Deep Neural Network for Music Source Separation in Tensorflow

This work is from Jeju Machine Learning Camp 2017

  • Co-author: Mark Kwon (hjkwon0609@gmail.com)
  • Final work will be done in Jeju ML Camp. Please check here.
  • Take a look at the demo!

Intro

Recently, deep neural networks have been used in numerous fields and improved quality of many tasks in the fields. Applying deep neural nets to MIR(Music Information Retrieval) tasks also provided us quantum performance improvement. Music source separation is a kind of task for separating voice from music such as pop music. In this project, I implement a deep neural network model for music source separation in Tensorflow.

Implementations

  • I used Posen's deep recurrent neural network(RNN) model [2, 3].
    • 3 RNN layers + 2 dense layer + 2 time-frequency masking layer
  • I used iKala dataset introduced by [1] and MIR-1K dataset which is public together when training.

Requirements

  • Numpy >= 1.3.0
  • TensorFlow == 1.2
  • librosa == 0.5.1

Usage

  • Configuration
    • config.py: set dataset path appropriately.
  • Training
    • python train.py
    • check the loss graph in Tensorboard.
  • Evaluation
    • python eval.py
    • check the result in Tensorboard (audio tab).

References

  1. Zhe-Cheng Fan, Tak-Shing T. Chan, Yi-Hsuan Yang, and Jyh-Shing R. Jang, "Music Signal Processing Using Vector Product Neural Networks", Proc. of the First Int.
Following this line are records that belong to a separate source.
Estimates, from a fitted model

# ML-estimated fundamental band gap [electron volts]
Mg2Si0.7Ge0.3 (Fm-3m) is 0.75
AlS0.4Se0.6 is 2.38
Al1.86Ga0.14HgSe4 is 2.43
AlHgKTe3 is 1.73
RbZnAs is 1.16
Li2ZnSiTeSe3 is 2.63
Na2CoH4S0.2Se1.8O10 is 3.58
CaEu0.2Sr1.8WO6 is 2.81
Ga0.47S2Cu0.55Ge0.53 is 2.44
Si0.1Ge0.9O2 (P3221) is 5.62
Cs2Te3 is 0.98
CsSn0.94Pd0.06Br3 is 1.71
Na2Hg3I8 (Cm) is 2.58
Ir0.846Ga0.054Sb0.84Se is 0.93
In0.78Ga0.22N is 1.27
Ag2.22Ba6Sn4.78S16 is 2.02
Rb3GdSi2O7 (P63/mcm) is 5.54
HgCr6Se8 is 0.76
Zn3As12H2O22 is 4.01
RbBiS6 is 1.74
Hf2SN2 is 3.14
Cd3Ga2As4 is 0.73
Cs0.4Rb3.6B3Pd3S12 is 1.99
MgTeAs2 is 1.01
Estimates, from a fitted model

For each compound: ML-estimated a-axis lattice constant [nm]; ML-estimated enthalpy of formation from the elements [eV/atom]; ML-estimated highest Γ-point phonon frequency [THz]; ML-estimated thermal conductivity [W/(m K)]; ML-estimated volume modulus [gigapascals]
Ni$_{0.83}$Zn$_{0.17}$Ag$_{0.01}$As$_{0.98}$SeS$_{0.01}$ (Pa$\bar{3}$, No. 205) is 0.75 -0.36 9.17 2.41 95
Ba$_5$Ta$_{0.75}$V$_{2.25}$ClO$_{12}$ (P6$_3$/m, No. 176) is 0.96 -3.10 28.5 1.47 59
PrGa$_3$Pd$_2$ (P6/mmm, No. 191) is 0.521 -0.80 7.59 23.4 111
Cu$_5$B$_2$Ni$_5$ (F$\bar{4}$3m, No. 216) is 0.83 -0.12 18.5 52 189
Sr0.75Eu0.25Cu1.76As2 (I4/mmm) is 0.438 -0.63 6.76 10.1 61
Sm$_4$Ga$_{8.8}$FeGe$_{3.2}$ (Im$\bar{3}$m, No. 229) is 0.88 -0.58 7.73 11.5 83
Ba$_{0.42}$Sn$_{2.05}$Pt$_4$Pb$_{9.95}$ (Im$\bar{3}$, No. 204) is 0.88 -0.27 4.39 9.5 73
SiO$_{1.96}$S$_{0.04}$ (P4$_2$/mnm, No. 136) is 0.428 -3.02 28.9 54 305
CrCO$_3$ (R$\bar{3}$c, No. 167) is 0.477 -1.88 43.5 9.7 127
Sr$_3$CoN$_3$ (P6$_3$/m, No. 176) is 0.77 -0.71 24.5 2.10 64
Fe$_2$AlGe$_2$ (P4/mbm, No. 127) is 0.543 -0.19 11.8 2.72 132
SmPAl (P63/mmc) is 0.419 -1.11 11.1 14.1 76
In$_3$As (Pm$\bar{3}$n, No. 223) is 0.70 -0.09 4.78 12.0 43.9
Ce$_{0.93}$Nd$_{0.07}$O$_{1.95}$ (Fm$\bar{3}$m, No. 225) is 0.560 -3.80 15.1 8.8 202
VYZn$_2$ (Fm$\bar{3}$m, No. 225) is 0.599 -0.23 7.04 15.1 85
Nd2B6Co21 (Fm-3m) is 1.08 -0.23 16.5 9.3 189
SeSn$_6$O$_8$ (P6$_3$mc, No. 186) is 0.67 -1.56 20.6 2.73 44.1
Cs$_2$NaMoF$_6$ (I4/mmm, No. 139) is 0.80 -2.96 14.1 1.28 40.5
K$_2$Ca$_2$O$_3$ (R$\bar{3}$m, No. 166) is 0.388 -2.43 13.6 3.64 60
Nb$_2$Ge$_{0.67}$As$_{0.33}$C (P6$_3$/mmc, No. 194) is 0.329 -0.66 18.7 19.8 204
BaCo$_2$ (Fd$\bar{3}$m, No. 227) is 0.72 0.15 6.92 8.6 60
Ti$_{1.51}$V$_{1.49}$AlC$_2$ (P6$_3$/mmc, No. 194) is 0.297 -0.71 20.6 30.1 184
Ce0.3Li0.7Te1.85 (P4/nmm) is 0.603 -0.93 8.15 1.20 32.9
zircon-type ErAsO$_4$ is 0.70 -2.72 27.1 9.3 143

Workshop on Deep Learning and Music joint with IJCNN, May, 2017
  2. P.-S. Huang, M. Kim, M. Hasegawa-Johnson, P. Smaragdis, "Joint Optimization of Masks and Deep Recurrent Neural Networks for Monaural Source Separation", IEEE/ACM Transactions on Audio, Speech, and Language Processing, vol. 23, no. 12, pp. 2136–2147, Dec. 2015
  3. P.-S. Huang, M. Kim, M. Hasegawa-Johnson, P. Smaragdis, "Singing-Voice Separation From Monaural Recordings Using Deep Recurrent Neural Networks" in International Society for Music Information Retrieval Conference (ISMIR) 2014.
  4. Tohru Nitta, "A backpropagation algorithm for neural networks based an 3D vector product. In Proc. IJCNN", Proc. of IJCAI, 2007.